Exercising "freedom to worship" in life
Not all faith leaders are convinced, however, that the push for LGBT rights is jeopardizing the religious freedom of people who hold conservative beliefs about sexuality and marriage.
During a recent appearance before the Council on Foreign Relations, Bishop Michael Curry, leader of the Episcopal Church in the United States, said he has witnessed the persecution of Christians in other parts of the world and doesn't see anything comparable in the United States.
"I'm not worried about my religious freedom," Curry said. "I get up and go to church on Sunday morning, ain't nobody stopping me. My freedom to worship is protected in this country, and that's not going to get taken away. I have been in places where that's been infringed. That's not what we're talking about."
Curry's reference only to "freedom to worship," however, missed the point, according to some religious freedom advocates. They say they want the freedom to exercise their faith every day of the week, wherever they are — even if it means occasionally challenging the principle of absolute equality for all.
"We can't use equality to just wipe out one of the [First Amendment] rights," Carlson-Thies says, "or say you can have the right, as long as you just exercise it in church, but not out in life."
Carlson-Thies is one of several conservatives who support a "Fairness For All" initiative to forge a compromise between advocates for LGBT rights and religious freedom, but the effort has had little success so far. The LGBT community and their allies have been cool to the notion of compromising their cause, while a group of more strident religious freedom advocates made clear their own opposition to the recognition of sexual orientation as a status worthy of civil rights protection.

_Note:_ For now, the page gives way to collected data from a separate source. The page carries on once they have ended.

Cs12KBaI15 (Cc) was studied in ML-DFT-r2SCAN, where its bulk modulus equals 10 GPa. Within ML-r²SCAN+rVV10, Si at infinite dilution in Bi (No. 166) is found to have a heat of solution from its element of 1.2 eV. KFeBr₃ (Pnma) (at 300 K) was studied in ML-r²SCAN+U, where its isotopically pure lattice thermal conductivity equals 0.9 W/(m K). Within ML-DFT-r2SCAN, a crystalline Ti$_3$Os gate electrode on HfO$_2$ (remark: a learned potential made the glass) is found to have a unrelaxed work of separation of 4.3 J/m². orthorhombic BaSiO$_3$(001) on a cubic Rb$_2$Se(111) substrate was studied in ML-r²SCAN+rVV10 with HSE06 band edges, where its valence offset (film less substrate) equals -2.2 eV. ScAgGa$_6$ (No. 65) was studied in ML-DFT-r2SCAN, where its bulk modulus equals 76 GPa. A neutral vacant nitrogen site in La$_8$AlGa$_2$Se$_6$N$_7$ (No. 2) (in the nitrogen-rich limit) was studied in ML-r²SCAN+rVV10, where its formation energy equals 2.7 eV. Ta in Al at 750 K was studied in ML-DFT-r2SCAN, where its free energy of segregation to grain boundaries equals -0.3 eV. Within ML-r²SCAN+rVV10 with HSE06 band edges, the ZrS$_3$ monolayer/Au(100) interface (remark: this method failed a lab check) is found to have an electron barrier of 0.2 eV. Within ML-HSE06 + SOC, a Ge/In$_{0.3125}$Al$_{0.6875}$As$_{0.375}$P$_{0.625}$ heterostructure, (001) orientation, at the in-plane lattice constant of Si$_{0.25}$Ge$_{0.75}$ (remark: this method failed a lab check) is found to have a hole barrier from the first layer into the second of 1.2 eV. ThSn$_2$O$_6$ (No. 12) was studied in ML-DFT-r2SCAN, where its hole mass equals 2.3 m_e. Within ML-RPBE, the (0001) surface of Mg$_3$Ir$_2$Ga$_6$ (No. 164) is found to have an adsorption energy of N by RPBE of 0.4 eV. La2Cl5 (P21/m) was studied in ML-r²SCAN+rVV10, where its hole mass equals 9 m_e. Y$_{53}$Ca$_{47}$ metallic glass was studied in ML-DFT-r2SCAN (remark: a learned potential made the glass), where its formation energy equals 0.1 eV/atom. The (11$\bar{2}$0) surface of Ca$_3$Se$_2$S (No. 156) was studied in ML-r²SCAN+rVV10, where its ionization potential equals 5.1 eV. Within ML-DFT-r2SCAN, Nd$_2$MgIr$_2$ (No. 71) is found to have a plasma frequency of 3.7 eV. In0.875Ga0.125As/GaAs0.1875Sb0.8125 on In0.25Ga0.75As(001) was studied in ML-HSE06 + SOC (remark: this method failed a lab check), where its electron barrier from the first layer into the second equals 0.9 eV. Within ML-DFT-r2SCAN, Ho$_2$FeGe$_2$ (No. 12) is found to have a resistivity at 300 K of 127 μΩ cm. Within ML-DFT-r2SCAN, Nb at infinite dilution in Hf (No. 194) is found to have a heat of solution from its element of 0.6 eV. Nitrogen substituting for oxygen in Y$_2$GeO$_5$ (No. 15) was studied in an ML model of the study of a defect (r²SCAN, against HSE06's band edges) (remark: further charges may be stable), where its defect's formation energy in mid-gap, under the growth that favours it equals 2.6 eV. Within ML-DFT-r2SCAN, CaCuScSe$_3$ (No. 11) is found to have a predicted band gap of 0.6 eV. LiMg$_6$(P$_3$O$_{10}$)(P$_2$O$_7$)$_2$ (No. 11) was studied in ML-r²SCAN+U, where its hole mass equals 9 m_e. Within ML-DFT-r2SCAN, Y$_5$Ga$_5$Fe$_2$Ir$_4$Ru$_3$ (No. 12) is found to have a predicted band gap of 0.0 eV. Within ML-r²SCAN+rVV10, NaBO$_2$ (No. 5) is found to have a predicted band gap of 5.1 eV. Y0.5Bi0.5ScO3/SrHfO3 on PbHfO3(001) was studied in an ML model of a dielectric-dependent hybrid + SOC (remark: this method failed a lab check), where its hole barrier from the first layer into the second equals 1.2 eV. The (0001) surface of AgNO$_3$ (No. 167) (from the bulk band edges) was studied in ML-DFT-HSE06, where its ionization potential equals 7.3 eV. Within ML-DFT-r2SCAN, CdTe2 (P21/m) is found to have a resistivity at 300 K of 101 μΩ cm. CaF$_2$(110) (fluorite structure) with a Sn(100) overlayer was studied in ML-r²SCAN+rVV10 with HSE06 band edges, where its electron barrier equals 4.4 eV. monolayer WS2 on Cd(10-10) was studied in ML-r²SCAN+rVV10 with HSE06 band edges (remark: this method failed a lab check), where its electron barrier equals 0.5 eV. ordered In$_{0.2}$Ga$_{0.8}$As (No. 4) was studied in ML-r²SCAN+rVV10, where its predicted band gap equals 0.8 eV. Within ML-r²SCAN+rVV10, Cs2KGdBr6 (Fm-3m) is found to have a hole mass of 2.4 m_e. Sr$_9$Li$_2$Te$_4$O$_6$ (No. 59) was studied in ML-DFT-r2SCAN, where its formation energy equals -2.5 eV per atom.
ML-r²SCAN with HSE06 band edges gives a Ga vacancy (VGa) in GaSbS [P2$_1$/c] (under the most favorable growth conditions for the defect) (remark: further charges may be stable) a ΔH$_f$ (E$_F$ = E$_{VBM}$ + E$_g$/2) of 1.7 eV.
ML-r²SCAN+rVV10 with HSE06 band edges gives Cl on the S site (ClS) in EuTa$_2$WS$_6$ [Amm2] (under the most favorable growth conditions for the defect) (remark: further charges may be stable) a ΔH$_f$ (E$_F$ = E$_{VBM}$ + E$_g$/2) of 1.2 eV.
an ML model of the study of a defect (r²SCAN, against HSE06's band edges) gives a Na interstitial defect ($\mathrm{Na_{i}}$) in YBiO$_3$ [R3c] (remark: further charges may be stable) a formation energy of the defect with the Fermi level at mid-gap, under growth conditions that favour it of 1.8 eV.
ML-r²SCAN with HSE06 band edges gives Lu on Si's site in TiFeRuSi [F-43m] (in the growth that favours it most) (remark: further charges may be stable) a ΔH$_f$ (E$_F$ = E$_{VBM}$ + E$_g$/2) of 2.0 eV.
ML-r²SCAN+rVV10 with HSE06 band edges gives Li on the Hg site (LiHg) in BaHgSe$_2$ [Pmc2$_1$] (under the most favorable growth conditions for the defect) (remark: further charges may be stable) a ΔH$_f$ (E$_F$ = E$_{VBM}$ + E$_g$/2) of 0.3 eV.
ML-r²SCAN with HSE06 band edges predicts that interstitial Ra in Ra2TiO4 [P21/c] (in the growth that favours it most) (remark: further charges may be stable) has a ΔH$_f$ (E$_F$ = E$_{VBM}$ + E$_g$/2) of 1.3 eV.
an ML model of the study of a defect (r²SCAN+rVV10, against HSE06's band edges) predicts that O on S's site in PbTiS3 [Pnma] (remark: further charges may be stable) has a formation energy of the defect with the Fermi level at mid-gap, under growth conditions that favour it of 0.5 eV.
ML-r²SCAN with HSE06 band edges predicts that antisite Si on the C sublattice (SiC) in SiC [P6$_3$mc] (under the most favorable growth conditions for the defect) (remark: further charges may be stable) has a ΔH$_f$ (E$_F$ = E$_{VBM}$ + E$_g$/2) of 3.8 eV.
an ML model of the study of a defect (r²SCAN+rVV10, against HSE06's band edges, with one trapped carrier's self-interaction removed) gives a C interstitial defect ($\mathrm{C_{i}}$) in zinc-blende MgTe (remark: further charges may be stable) a formation energy of the defect with the Fermi level at mid-gap, under growth conditions that favour it of 5.2 eV.
an ML model of the study of a defect (r²SCAN, against HSE06's band edges, with one trapped carrier's self-interaction removed) gives Cs on the Ba site (CsBa) in BaO [Fm-3m] (remark: further charges may be stable) a formation energy of the defect with the Fermi level at mid-gap, under growth conditions that favour it of -0.2 eV.
ML-r²SCAN with HSE06 band edges predicts that Se on Zr's site in BaZrO3 [Pm-3m] (in the growth that favours it most) (remark: further charges may be stable) has a ΔH$_f$ (E$_F$ = E$_{VBM}$ + E$_g$/2) of 2.1 eV.
an ML model of the study of a defect (r²SCAN, against HSE06's band edges) gives a Mg interstitial defect ($\mathrm{Mg_{i}}$) in CuInSnSe$_4$ [I-4] (remark: further charges may be stable) a formation energy of the defect with the Fermi level at mid-gap, under growth conditions that favour it of 1.1 eV.
an ML model of the study of a defect (r²SCAN, against HSE06's band edges) predicts that a H interstitial defect ($\mathrm{H_{i}}$) in Si$_3$(BO$_3$)$_4$ [I-43d] (remark: further charges may be stable) has a formation energy of the defect with the Fermi level at mid-gap, under growth conditions that favour it of 1.9 eV.
ML-r²SCAN with HSE06 band edges predicts that La on the Pt site (LaPt) in K$_4$Ba$_3$Pt$_5$Se$_9$S$_4$ [P-1] (under the most favorable growth conditions for the defect) (remark: further charges may be stable) has a ΔH$_f$ (E$_F$ = E$_{VBM}$ + E$_g$/2) of 2.3 eV.
an ML model of the study of a defect (r²SCAN, against HSE06's band edges) gives an O interstitial defect ($\mathrm{O_{i}}$) in Zn$_2$TaN$_3$ [Cmc2$_1$] (remark: further charges may be stable) a formation energy of the defect with the Fermi level at mid-gap, under growth conditions that favour it of 3.7 eV.
ML-r²SCAN+rVV10 with HSE06 band edges predicts that Te vacancy in Y2Te3 [Fddd] (in the growth that favours it most) (remark: further charges may be stable) has a ΔH$_f$ (E$_F$ = E$_{VBM}$ + E$_g$/2) of 1.4 eV.
ML-r²SCAN with HSE06 band edges gives interstitial O ($\mathrm{O_{i}}$) in Sr$_3$(PO$_4$)$_2$ [R-3m] (under the most favorable growth conditions for the defect) (remark: further charges may be stable) a ΔH$_f$ (E$_F$ = E$_{VBM}$ + E$_g$/2) of 2.7 eV.
an ML model of the study of a defect (r²SCAN, against HSE06's band edges, with one trapped carrier's self-interaction removed) gives Eu on the Zn site (EuZn) in ZnGaPS [Pca2$_1$] (remark: further charges may be stable) a formation energy of the defect with the Fermi level at mid-gap, under growth conditions that favour it of 2.1 eV.
ML-r²SCAN with HSE06 band edges predicts that N on Se's site in Zn3GaAlSe6 [R3] (in the growth that favours it most) (remark: further charges may be stable) has a ΔH$_f$ (E$_F$ = E$_{VBM}$ + E$_g$/2) of 2.2 eV.
ML-r²SCAN with HSE06 band edges gives interstitial Li in HgP2 [Pna21] (in the growth that favours it most) (remark: further charges may be stable) a ΔH$_f$ (E$_F$ = E$_{VBM}$ + E$_g$/2) of 0.9 eV.
ML-r²SCAN with HSE06 band edges gives antisite Mo on the vanadium sublattice ($\mathrm{Mo_{V}}$) in V$_2$Mo$_2$O$_{11}$ [R-3m] (under the most favorable growth conditions for the defect) (remark: further charges may be stable) a ΔH$_f$ (E$_F$ = E$_{VBM}$ + E$_g$/2) of -1.4 eV.
ML-r²SCAN+rVV10 with HSE06 band edges gives Sn on the Zn site (SnZn) in Ag$_4$ZnP$_{12}$ [P2$_1$] (under the most favorable growth conditions for the defect) (remark: further charges may be stable) a ΔH$_f$ (E$_F$ = E$_{VBM}$ + E$_g$/2) of 0.9 eV.
an ML model of the study of a defect (r²SCAN+rVV10, against HSE06's band edges, with one trapped carrier's self-interaction removed) predicts that a H interstitial defect ($\mathrm{H_{i}}$) in Ca$_2$Sn$_3$O$_8$ [P6$_3$mc] (remark: further charges may be stable) has a formation energy of the defect with the Fermi level at mid-gap, under growth conditions that favour it of -0.3 eV.
ML-r²SCAN with HSE06 band edges predicts that a H interstitial defect ($\mathrm{H_{i}}$) in SrGeN$_2$ [Pbca] (under the most favorable growth conditions for the defect) (remark: further charges may be stable) has a ΔH$_f$ (E$_F$ = E$_{VBM}$ + E$_g$/2) of 1.0 eV.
| formula | symmetry | system | method | remark | result |
|---|---|---|---|---|---|
| CdScBiO4 | R-3m | - | ML-r²SCAN | without LO-TO splitting | maximum zone-center phonon frequency (no LO-TO splitting) 597 cm-1 |
| yttrium orthovanadate | I4$_1$/a, No. 88 | - | ML-r²SCAN | without LO-TO splitting | maximum zone-center phonon frequency (no LO-TO splitting) 863 cm-1 |
| Zn2Cr6Ga3Mo5W4 | Pmm2 | - | ML-r²SCAN | - | shear modulus μ 113 GPa |
| Sr$_5$Y$_2$O$_8$ | Cmcm, No. 63 | $\mathrm{La_{Sr}}$ center, growth conditions giving the lowest defect formation energy | ML-r²SCAN with HSE06 band edges | further charges may be stable | formation energy with the Fermi level at midgap -1.6 eV |
| Bi$_{32}$O$_9$N$_{27}$ | P31m, No. 157 | (10$\bar{1}$0) face | ML-r²SCAN | - | surface formation energy 0.5 J/m2 |
| amorphous Ge$_{0.27}$Te$_{0.08}$Se$_{0.65}$ | - | - | ML-r²SCAN | a learned potential made the glass | static dielectric constant 9 |
| La$_2$BeGa$_2$O$_7$ | Pbcm, No. 57 | - | ML-B3LYP | - | optical dielectric constant 3.7 |
| monolayer SnO on Cu(100) | - | - | ML-r²SCAN+rVV10 | - | unrelaxed work of separation W$_{sep}$ 1.2 J/m2 |
| Rb$_2$PaF$_7$ (001) on monoclinic zirconia (11$\bar{1}$) | - | - | ML-r²SCAN+rVV10 with HSE06 band edges | - | valence band discontinuity ΔE$_v$ (positive if higher in Rb$_2$PaF$_7$) -2.7 eV |
| copper indium sulfide | Pna2$_1$, No. 33 | Cu vacancy hopping, ion charge: 2, path: the easiest | ML-r²SCAN+rVV10 on a learned potential's paths | - | activation barrier for hopping 1.1 eV |
| Ag2ZnSiS4 | P1 | - | ML-HSE | - | optical dielectric constant 5.5 |
| Sr$_2$ScSbO$_6$ | P2$_1$/c, No. 14 | - | ML-GW (G₀W₀@r²SCAN) | - | estimated band gap 6.5 eV |
| Re3Cr on amorphous HfO2 | - | - | ML-r²SCAN | a learned potential made the glass; this method failed a lab check | metal gate effective work function 4.0 eV |
| AgMg$_2$AlS$_4$ | I$\bar{4}$2m, No. 121 | paired Ag-on-Al and Al-on-Ag antisites, charge: 0 | ML-r²SCAN+rVV10 | - | site-exchange energy for two neighboring atoms 2.1 eV |
| BaSrAuN | Cmcm | - | ML-r²SCAN+rVV10 | - | estimated band gap 0.0 eV |
| gallium arsenide (110) with an YPd$_3$ overlayer | - | - | ML-r²SCAN | - | interfacial energy γ 0.3 J/m2 |
| C$_{12}$H$_{18}$Co$_3$N$_4$O$_{18}$ | P$\bar{1}$, No. 2 | - | ML-r²SCAN+U+rVV10 | - | ΔE$_f$ -0.8 eV atom⁻¹ |
| W$_3$Mo$_2$Pt | P4/mmm, No. 123 | - | ML-r²SCAN | - | B$_0$ 298 GPa |
| Sc4In2N | Cmmm | - | ML-r²SCAN | - | estimated band gap 0.0 eV |
| Ti$_7$Hf$_3$O$_8$ | Pm, No. 6 | (203) face | ML-GGA-PBEsol | - | surface formation energy 1.8 J/m2 |
| In$_{0.4375}$Al$_{0.5625}$As$_{0.25}$P$_{0.75}$/MgS$_{1-x}$Se$_x$ (x = 0.375) interface (substrate: AlAs(001)) | - | - | ML-HSE06+SOC | this method failed a lab check | conduction band discontinuity ΔE$_c$ (positive if higher in MgS$_{0.625}$Se$_{0.375}$) 0.2 eV |
| Hf$_3$Al | P4/mbm, No. 127 | (210) face | ML-r²SCAN | - | adsorption energy of CO calculated with the r²SCAN functional -3.3 eV |
| Ga$_2$SbSe$_4$ | P4/nnc, No. 126 | $\mathrm{I_{Se}}$ center, growth conditions giving the lowest defect formation energy | ML-r²SCAN+rVV10 with HSE06 band edges | further charges may be stable | formation energy with the Fermi level at midgap 1.4 eV |
| Al$_2$CS | Pna2$_1$, No. 33 | - | ML-r²SCANh | - | estimated band gap 3.7 eV |
| Tl$_2$NiF$_4$ | I4/mmm, No. 139 | - | ML-r²SCAN, without spin-orbit coupling, averaged at 300 K | - | mean hole effective mass m$_h$* 2.7 mₑ |
| BaPd$_2$S$_3$ | P2$_1$/m, No. 11 | - | ML-HSE06, on the structure from r²SCAN+rVV10 | - | HSE06 electronic dielectric constant 7.8 |
| Ge$_3$Se$_2$S | C2/m, No. 12 | - | ML-HSE | - | estimated band gap 0.1 eV |
| Sr$_2$Sn$_6$Te$_7$Se | Pbca, No. 61 | - | ML-HSE | - | estimated band gap 0.9 eV |
| Ba0.5Sr0.5Zr0.25Hf0.75O3/Ba0.5Ca0.5SnO3 on LaScO3(001) | - | - | an ML model of a dielectric-dependent hybrid+SOC | this method failed a lab check | valence band discontinuity ΔE$_v$ (positive if higher in Ba$_{0.5}$Sr$_{0.5}$Zr$_{0.25}$Hf$_{0.75}$O$_3$) 0.2 eV |
| amorphous Sn49Al35Mo16 oxide | - | - | ML-r²SCAN+rVV10 | a learned potential made the glass | ρ 5.5 g cm⁻³ |
| InAlAs$_2$ (001) with a hafnium monosilicide overlayer | - | - | ML-r²SCAN | - | interfacial energy γ 0.9 J/m2 |
| C$_{16}$H$_{13}$NO$_4$ | P$\bar{1}$, No. 2 | - | ML-DD-RSH-CAM with spin-orbit coupling | - | estimated band gap 4.5 eV |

Output of a DFT surrogate for known or invented materials (not first-principles results):

ML-r²SCAN predicts that the a-SiO$_{2}$/a-HfO$_{2}$ interface with Ac–P oxide interlayer (cation ratio 50:50) (remark: a learned potential made the glass; this method failed a lab check; the HfO2 is largely crystalline) has a Vth change of -0.501 V.
ML-r²SCAN gives the a-SiO$_{2}$/a-HfO$_{2}$ interface with Sr–Al oxide interlayer (cation ratio 75:25) (remark: a learned potential made the glass; this method failed a lab check; the HfO2 is largely crystalline) a Vth change of -0.889 V.
ML-r²SCAN gives amorphous SiO2/HfO2 with an oxide layer of 75% Zr and 25% Li (remark: a learned potential made the glass; this method failed a lab check; the HfO2 is largely crystalline) a Vth change of -0.362 V.
ML-r²SCAN predicts that the a-SiO$_{2}$/a-HfO$_{2}$ interface with Lu–Ba oxide interlayer (cation ratio 75:25) (remark: a learned potential made the glass; this method failed a lab check; the HfO2 is largely crystalline) has a Vth change of -0.580 V.
ML-r²SCAN gives the a-SiO$_{2}$/a-HfO$_{2}$ interface with In–Sr oxide interlayer (cation ratio 50:50) (remark: a learned potential made the glass; this method failed a lab check; the HfO2 is largely crystalline) a Vth change of -0.776 V.
ML-r²SCAN gives the a-SiO$_{2}$/a-HfO$_{2}$ interface with Ba–In oxide interlayer (cation ratio 50:50) (remark: a learned potential made the glass; this method failed a lab check; the HfO2 is largely crystalline) a Vth change of -0.909 V.
ML-r²SCAN gives the a-SiO$_{2}$/a-HfO$_{2}$ interface with W–Li oxide interlayer (cation ratio 75:25) (remark: a learned potential made the glass; this method failed a lab check; the HfO2 is largely crystalline) a Vth change of -0.494 V.
ML-r²SCAN gives the a-SiO$_{2}$/a-HfO$_{2}$ interface with Nb–Pb oxide interlayer (cation ratio 75:25) (remark: a learned potential made the glass; this method failed a lab check; the HfO2 is largely crystalline) a Vth change of -0.364 V.
ML-r²SCAN predicts that amorphous SiO2/HfO2 with an oxide layer of 50% Cs and 50% Mg (remark: a learned potential made the glass; this method failed a lab check; the HfO2 is largely crystalline) has a Vth change of -1.381 V.
ML-r²SCAN gives the a-SiO$_{2}$/a-HfO$_{2}$ interface with Ta–La oxide interlayer (cation ratio 75:25) (remark: a learned potential made the glass; this method failed a lab check; the HfO2 is largely crystalline) a Vth change of -0.264 V.
ML-r²SCAN predicts that (Al,Lu)O$_{x}$-inserted amorphous SiO$_{2}$/HfO$_{2}$ at a cation dose of 10.9×10¹⁴ cm⁻² (50% Al, 50% Lu) (remark: a learned potential made the glass; this method failed a lab check; the HfO2 is largely crystalline) has a Vth change of -0.091 V.
ML-r²SCAN gives the a-SiO$_{2}$/a-HfO$_{2}$ interface with Lu–Sr oxide interlayer (cation ratio 75:25) (remark: a learned potential made the glass; this method failed a lab check; the HfO2 is largely crystalline) a Vth change of -0.497 V.
ML-r²SCAN predicts that (Mg,Tm)O$_{x}$-inserted amorphous SiO$_{2}$/HfO$_{2}$ at a cation dose of 10.9×10¹⁴ cm⁻² (50% Mg, 50% Tm) (remark: a learned potential made the glass; this method failed a lab check; the HfO2 is largely crystalline) has a Vth change of -0.286 V.
ML-r²SCAN predicts that amorphous SiO2/HfO2 with an oxide layer of 75% Lu and 25% Te (remark: a learned potential made the glass; this method failed a lab check; the HfO2 is largely crystalline) has a Vth change of -0.321 V.
ML-r²SCAN predicts that amorphous SiO2/HfO2 with an oxide layer of 50% B and 50% Ta (remark: a learned potential made the glass; this method failed a lab check; the HfO2 is largely crystalline) has a Vth change of -0.218 V.
ML-r²SCAN gives the a-SiO$_{2}$/a-HfO$_{2}$ interface with Tm–Ti oxide interlayer (cation ratio 50:50) (remark: a learned potential made the glass; this method failed a lab check; the HfO2 is largely crystalline) a Vth change of -0.104 V.
ML-r²SCAN predicts that the a-SiO$_{2}$/a-HfO$_{2}$ interface with Rb–Sm oxide interlayer (cation ratio 50:50) (remark: a learned potential made the glass; this method failed a lab check; the HfO2 is largely crystalline) has a Vth change of -1.257 V.
ML-r²SCAN predicts that the a-SiO$_{2}$/a-HfO$_{2}$ interface with Dy–Ta oxide interlayer (cation ratio 50:50) (remark: a learned potential made the glass; this method failed a lab check; the HfO2 is largely crystalline) has a Vth change of -0.175 V.
ML-r²SCAN gives the a-SiO$_{2}$/a-HfO$_{2}$ interface with Nb–Ta oxide interlayer (cation ratio 75:25) (remark: a learned potential made the glass; this method failed a lab check; the HfO2 is largely crystalline) a Vth change of -0.232 V.
ML-r²SCAN gives amorphous SiO2/HfO2 with an oxide layer of Ce, at 10.9×10¹⁴ cations/cm² (remark: a learned potential made the glass; this method failed a lab check; the HfO2 is largely crystalline) a Vth change of -0.486 V.
ML-r²SCAN predicts that a-SiO$_{2}$/WO_x/a-HfO$_{2}$ (remark: a learned potential made the glass; this method failed a lab check; the HfO2 is largely crystalline) has a Vth change of -0.222 V.
ML-r²SCAN predicts that the a-SiO$_{2}$/a-HfO$_{2}$ interface with Y–Ta oxide interlayer (cation ratio 75:25) (remark: a learned potential made the glass; this method failed a lab check; the HfO2 is largely crystalline) has a Vth change of -0.284 V.
ML-r²SCAN predicts that amorphous SiO2/HfO2 with an oxide layer of 75% Sn and 25% Nd (remark: a learned potential made the glass; this method failed a lab check; the HfO2 is largely crystalline) has a Vth change of -0.168 V.
ML-r²SCAN gives the a-SiO$_{2}$/a-HfO$_{2}$ interface with Mg–Al oxide interlayer (cation ratio 75:25) (remark: a learned potential made the glass; this method failed a lab check; the HfO2 is largely crystalline) a Vth change of -0.254 V.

Legal analysts are divided in their assessment of the debate. A federal judge, ruling on a Mississippi religious freedom law, concluded that by protecting specific beliefs, the bill "constitutes an official preference for certain religious tenets," and may therefore be unconstitutional. Other laws and proposals, however, are written in support of beliefs held by several different religions and thus may not run afoul of the First Amendment's bar on "an establishment of religion."
John Inazu, a law professor at Washington University in St. Louis, whose book Confident Pluralism lays out an approach that might help bridge differences between LGBT and religious freedom advocates, says efforts at reconciliation face long odds.
"There were efforts early on about some kind of compromise," he tells NPR in a recent interview. "I think those are less and less plausible as time goes on and as sides get factionalized. It's hard to see in some of these cases how there would be an outcome that is amenable to everyone, and so I think we're seeing these cases with us for a long time."